The easy way to live within the fear of ignorance is pretending that ignorance isn't there. We make up an idea, or barrow one from someone else so we can pretend to know what we really do not.
For example, most people, because of the fear of ignorance of death, pretend that when they die... they aren't REALLY going to die. (Instead of accepting the truth, that they do not know)
The more difficult way to live within the fear of ignorance is accepting it. Understanding that no matter how hard we try, nor how much we think, that we will never be able to know for certain what happens when we die, or what reality really is, or if this is a dream, or an illusion, or any other of the billions of ideas that people have created from the very first time the first human animal had such ideas.
So yes, you are right, i am scared of death... because death is the one great unknown that presumably ends our entire existence (as far as we can tell). But at the same time, i am not afraid to die... if that makes any sense.
The only difference between our fear is that you deny death, while i accept it. You either make up an idea, or gather one from someone else (probably the latter) and use it to alleviate the pain of having to deal with the prospect of dying without knowing what is going to happen.
I on the other hand deal with death at face value, i am truthful to myself about what i know and what i don't know, i don't pretend to have answers where none can be found. I find this way much better, because i don't have to lie to myself, and i base the purpose and meaning of my existence on honesty with myself. Just as, others will find the other way a better way to live life, it is all just based on perspective is it not?
Either way, one thing IS for certain... that i am going to keep trying to enlighten people with the fact that being certain about something you cannot be certain of, is absurd. While spiritualists/evangelists/theologians etc. etc. etc.... will continue to try to tell me and everyone else how they are certain.
But i know the truth... and so do you, that you don't know... and neither do i.
But yet, you will continue to deny that, and delude yourself into thinking that you do know, because it makes you less scared, and gives you some comfort. Which is completely fine with me.

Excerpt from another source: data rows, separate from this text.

First-principles data

In$_{2}$GeSiO$_{7}$ [Cm, no. 8] by PW91 → average electron effective mass 0.30 mₑ
Sb$_{2}$RuFeO$_{6}$ [Pmm2, no. 25] by PBEsol (remark: doubtful) → ρ 6.468 g/cm3, mean NN distance 1.952 Å, a-axis lattice constant 3.674 Å, unit-cell parameter b 7.459 Å, lattice parameter c 4.651 Å, average nearest-neighbor distance at the 8-coordinate Sb site 2.494 Å
Fe$_{2}$B$_{2}$O$_{5}$ [P$\bar{1}$, no. 2] by PBE+U → magnetic moment 0.44 μ_B/atom
Ge$_{2}$Si [Imma, no. 74], strained +2.25% in shear between [001] and [100] by LDA (remark: doubtful: the gap is so narrow that the bands may be inverted) → hole eff. mass (directional harmonic avg.) 0.102 mₑ
cubic perovskite CaTiO$_{3}$ by LDA → calculated smallest valence-to-conduction band gap at the same k-point 2.236 eV [experiment: CaTiO3 (orthorhombic perovskite, Pnma): smallest direct gap 3.5 eV (Gamma-Gamma, approximate)]
NbP [P6$_{3}$/mmc, no. 194] by PW91 → atomic volume 16.3 Å³/atom
Cd5S3Te2 [I-4m2] by PET-OMat-S (machine-learned potential) → atomic volume 29.9 Å³/atom
O3-type NaCoO$_{2}$, at 5 gigapascals by LDA (VWN) → average electron effective mass 1.07 mₑ
VMoSe$_{2}$Te$_{2}$ [P3m1, no. 156] by PBE+D3(BJ) → ρ 7.177 g/cm3, mean NN distance 2.570 Å, a-axis lattice constant 3.401 Å, lattice parameter c 12.93 Å, average nearest-neighbor distance at the 6-coordinate V site 2.580 Å
Ni$_{3}$Fe [Pmmn, no. 59], (001) plane strained biaxially by +3% by EAM (force field) → atomic volume 11.0 Å³/atom [experiment: unstrained Ni3Fe (Pm-3m): volume 11.14 Å³/atom (diffraction)]
ordered Hg$_{0.5}$Zn$_{0.5}$O [R3m, no. 160] by LDA → softest optical mode frequency at q = 0 (negative if unstable) 23.71 cm^-1
BeZn$_{2}$Se$_{3}$ [Immm, no. 71] by revPBE (remark: doubtful: it includes the strain energy of another functional's geometry) → ΔH$_{f}$ -0.26 eV atom⁻¹
rutile MnF2 [P42/mnm] by mBJ → magnetic moment 0.00 μ_B/atom
As$_{2}$S$_{3}$ [P$\bar{1}$, no. 2] by GLLB-SC → calculated smallest valence-to-conduction band gap at the same k-point 2.906 eV [experiment: As2S3 (phase not stated): smallest direct gap 2.8 eV (single crystal, absorption)]
Nb3W3PtAl [R3] by SevenNet-l3i5 (machine-learned potential) (remark: without LO-TO splitting) → highest Γ-point phonon frequency 306 cm^-1
Co$_{2}$Pd$_{3}$Ni$_{3}$Ge$_{8}$ [Pm, no. 6] by PBE → ΔH$_{f}$ -0.31 eV atom⁻¹
Sr2MgWO6 [I4/m], +2% biaxial strain in the (001) plane, other dimensions held by PET-OMat-S (machine-learned potential) → strain-induced change in total energy 8.634 meV atom⁻¹, average in-plane stress (tensile positive) 5.064 GPa
Ga2Al2B3As7 [I-4m2], +2.4% uniaxial strain along [100] by revTPSS → hole eff. mass (directional harmonic avg.) 0.208 mₑ
PtNiGeSi [P2$_{1}$/m, no. 11] by PBE → atomic volume 14.6 Å³/atom
ScBN2 [Pna21] by PET-OMAD-S (machine-learned potential) → Voigt–Reuss–Hill shear modulus 69.90 GPa, polycrystalline Young's modulus (Hill) 187.9 GPa, VRH Poisson's ratio 0.344, polycrystalline longitudinal elastic wave velocity v$_{l}$ 8.726 km/s, transverse wave speed c$_{T}$ in a polycrystalline solid 4.257 km/s, Debye temperature from elastic constants 684.0 K
ordered W$_{0.5}$Mo$_{0.5}$Se$_{2}$ [Pmma, no. 51], (100) plane strained biaxially by +3% by HSE06@PBE → calculated bandgap energy 1.14 eV [experiment: W0.5Mo0.5Se2 (monolayer, P63/mmc): optical gap 1.57 eV (monolayer, 300 K, photoluminescence)]
TaSn$_{3}$Se$_{8}$ [P2/m, no. 10], (010) plane strained biaxially by -1% by r2SCAN+D3(BJ) → atomic volume 25.4 Å³/atom
BaMg$_{2}$PAs [P4mm, no. 99] by PET-OMat-S+D3(BJ) (machine-learned potential) → C$_{11}$ 81.78 GPa, C$_{12}$ 11.70 GPa, C$_{13}$ 31.23 GPa, C$_{33}$ 60.20 GPa, C$_{44}$ -17.92 GPa
SnSi3 [P-4m2] by GFN1-xTB (tight binding) → bulk elastic modulus 80 GPa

When you come to a forum filled with intellectual people, and expect to voice your opinion about your certainties of existence, expect no less from us than what we would expect from you. We WILL question your ideas, we WILL cast doubt, and we WILL make you think... if you wish to converse with us on a mature level. Don't expect us to sit around and say ooohhhh this guy knows the truth! Lets all tell him how great his idea is! NO! You will gain respect in this forum just like every other individual here has and ever will. By revising your thinking when you are wrong, by admitting when you are wrong, and by showing us how open you are to new information and research you are willing to give your time to. If you don't want to think, and learn, this probably isn't the place for you. But you are welcome here no matter the ideas you have, but remember that they will be questioned, and others have just as much of a right to comment their opinion on your writings, as you do ours.